The Lenten season is soon upon, which means there is one last chance to kick out the jams this Fat Tuesday, wherever you may be.
In college, six of us got together and rented a motor home and drove to New Orleans for the big event. Mardi Gras coincided with Spring Break so we had the whole week. I had made some t-shirts to celebrate the occasion, bringing a dozen or so along to share with Kappa Sigs at the Tulane chapter house where we parked the Winnebago. It was a week of debauchery highlighted by a night at Tipatina's listening to the Neville Brothers, with special guest the Rebirth Brass Band, eating crayfish etouffee between sets. The Kappa Sigs weren't too interested in the shirts, but we found some lovely ladies who were, letting us enjoy a few cheap thrills. Ah, those were the days!

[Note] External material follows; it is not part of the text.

Simulation summary

Within PBE bands corrected to HSE06 with PBE electron-phonon scattering, in an energy-diffusion equation, 21 µm of 3C-BN, doped to 2e15 cm⁻³ is found to have a field at which electrons ionise 10⁴ times per cm of 7.37 MV/cm. Sr2TiGeO6 [Fm-3m] was studied in r2SCAN+rVV10, where its net moment equals 0.00 μB per atom. Ga<sub>3</sub>InAs<sub>4</sub> (thickness 1 µm, doping 3e16 cm⁻³) was studied in PBEsol, where its energy above the binaries equals 17.3 meV per atom. Within r2SCAN, Er<sub>2</sub>Rh<sub>2</sub>ZnGa<sub>3</sub> [Cm, No. 8] is found to have an energy above competing phases of 33 meV/atom and a states at Fermi level of 0.52 per eV per atom. Within our DFT code (r2SCAN), GaSb–AlSb alloy (40% AlSb) doped with Be to 10^19.1 cm⁻³, grown at 520 °C, anion share 1 and a hydrogen partial pressure of 10^−3 bar, with a post-growth anneal at 350 °C is found to have a log10 of the holes per cm³ of 19.10, an acceptor level of 0.0177 eV, a log10 of the solubility per cm³ of 20.31 and a supersaturation of -0.478 eV. Within r2SCAN, ScW4N6 [P-31m] is found to have a density of 12.25 g/cm³, an energy above competing phases of 99 meV/atom, a cohesive energy of 6.69 eV/atom and a states at Fermi level of 0.01 per eV per atom. Within learned potential, on a structure that it relaxed and DFT didn't, the (01-11) surface of YCu2P2 [P-3m1] is found to have an adsorption energy of H by a learned potential, on a structure that it relaxed and DFT didn't of -0.22 eV, an adsorption energy of CH3 by a learned potential, on a structure that it relaxed and DFT didn't of 0.36 eV and an adsorption energy of H less that of CH3 by a learned potential, on a structure that it relaxed and DFT didn't of -0.59 eV. Ga<sub>2</sub>O<sub>3</sub> doped to 10^15 cm⁻³ with magnesium and grown at 800 °C with the anion chemical potential a fraction 1 of the way from the anion-poor to the anion-rich limit was studied in HSE (33% exact exchange) with charged-cell correction, where its acceptor level equals 1.25 eV. Cu<sub>2</sub>ZrGa [Fm-3m, No. 225] was studied in PBE, where its density equals 7.88 g/cm³, its energy above competing phases equals 41 meV/atom, its cohesive energy equals 4.27 eV/atom and its states at Fermi level equals 0.31 per eV per atom. MgBeNH [P3m1, No. 156] was studied in r2SCAN, where its energy of formation equals -0.74 eV per atom. Within r2SCAN+rVV10, PbYCuS3 [Pnma] is found to have an energy of formation of -1.32 eV per atom. Experiment gives PbMoO4 (I41/a) a volume of 14.90 Å³/atom (diffraction). scheelite-type lead molybdate was studied in r2SCAN, where its volume equals 15.0 Å³ per atom. Hg2Ta2O7 [Fd-3m] was studied in r2SCAN+rVV10, where its energy of formation equals -2.20 eV per atom. Within r2SCAN+U, calcium ferrate(IV) [R-3c, No. 167] is found to have an energy of formation of -2.22 eV per atom. GaSb, doped with 10^18 cm⁻³ Zn, grown at 700 °C with anion share 1 was studied in VASP (PBEsol) (remark: in holes, at the solubility limit), where its log10 of the doping limit per cm³ equals 20.81. Within r2SCAN+rVV10, KAuTe [P6<sub>3</sub>/mmc, No. 194] is found to have a density of 6.64 g/cm³, an energy above competing phases of -46 meV/atom, a cohesive energy of 3.14 eV/atom and a states at Fermi level of 0.02 per eV per atom. The (010) surface of Er2Ni2Pb [Cmmm] was studied in RPBE, where its barrier to splitting adsorbed N2 in RPBE equals 1.22 eV, its barrier to splitting gaseous N2 in RPBE equals 0.42 eV, its energy of N2's fragments side by side in RPBE equals -1.09 eV, its transition-state energy for splitting N2 in RPBE equals 0.42 eV and its adsorption energy of whole N2 in RPBE equals -0.80 eV. LiLuO<sub>2</sub> [I4<sub>1</sub>/amd, No. 141] was studied in HSE06, where its calculated least direct gap equals 5.92 eV. Within r2SCAN, zinc borate phosphate [P-6, No. 174] is found to have an energy of formation of -2.11 eV per atom. BaLa2PdO5 [P4/mbm] was studied in r2SCAN, where its net moment equals 0.00 μB per atom. Within r2SCAN+rVV10, HgCr2O7 [C2] is found to have a net moment of 0.00 μB per atom. ZrSBr [F-43m, No. 216] was studied in r2SCAN, where its largest atomic moment equals 0.24 μB, its magnetisation equals 0.00 T and its lead of parallel spins over the best other order equals -8.5 meV per magnetic atom. Within r2SCAN, PdZr2SnTe2 [P-4m2] is found to have an energy of formation of -0.79 eV per atom. Within r2SCAN, LaNi<sub>4</sub>In [F-43m, No. 216] is found to have a density of 8.91 g/cm³, an energy above competing phases of 45 meV/atom, a cohesive energy of 4.40 eV/atom and a states at Fermi level of 0.50 per eV per atom.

It is an odd celebration, especially with all those ghoulish Mardi Gras floats and the way mothers will claw each other's eyes out for the beads and other trinkets the krewe members toss out, draping the beads around their small children. We wanted no part of that. We had a jug of vodka and orange juice that we shared between us, and made our way down to the French Quarter.
The image I remember most was some evangelicals purposely dragging huge crosses against the stream of pedestrians on Bourbon St, enduring the abuse that came with it. I guess they knew what was coming at midnight, which took us by surprise. Platoons of cops on horseback, motorbike and eventually on foot with baton clubs in hand, kicking everyone off the streets as Ash Wednesday descended upon the Big Easy. At first we thought it was a joke, but when we saw those batons start being used, we quickly made our way down the allies and back over to the Garden District. The only problem with those fold-out beds is that we were too drunk to pull them out, and just ended up crashing on the sofas of the chapter house.
The Carnival dates back to medieval Europe. It made its way to America with the first French settlers. The first secret society was established in Mobile in 1703, but New Orleans stole the show and made it into their own in the 1730s. The secret societies transformed into krewes, riding in on their garish floats.
New Orleans had long been a bit of a pirate town. Blacks had more social mobility than they had in other parts of the antebellum South, but it wasn't until after the Civil War that they formed their own krewes like the Zulus, who have since been upstaged by the "Mardi Gras Indian Nation," which includes the Wild Tchoupitoulas and the Wild Magnolias. My Indian Red goes back at least as far as 1947, but it was Dr. John who made the song famous. It references quite a few of the tribes.
We never got inside one of the private parties, not that we expected to. You could see the well healed krewes come out on their balconies on Bourbon St. from time to time to look down on the teeming mass below and toss out a few beads. The plastic white pearls were the most coveted. You really had to marvel at what some persons would do to get them.
It's all kind of a fog now, but I like to drift back, especially to that night at Tipitina's, and hear the Neville Brothers reprise the Mardi Gras Mambo, originally sung by Art Neville and the Hawketts.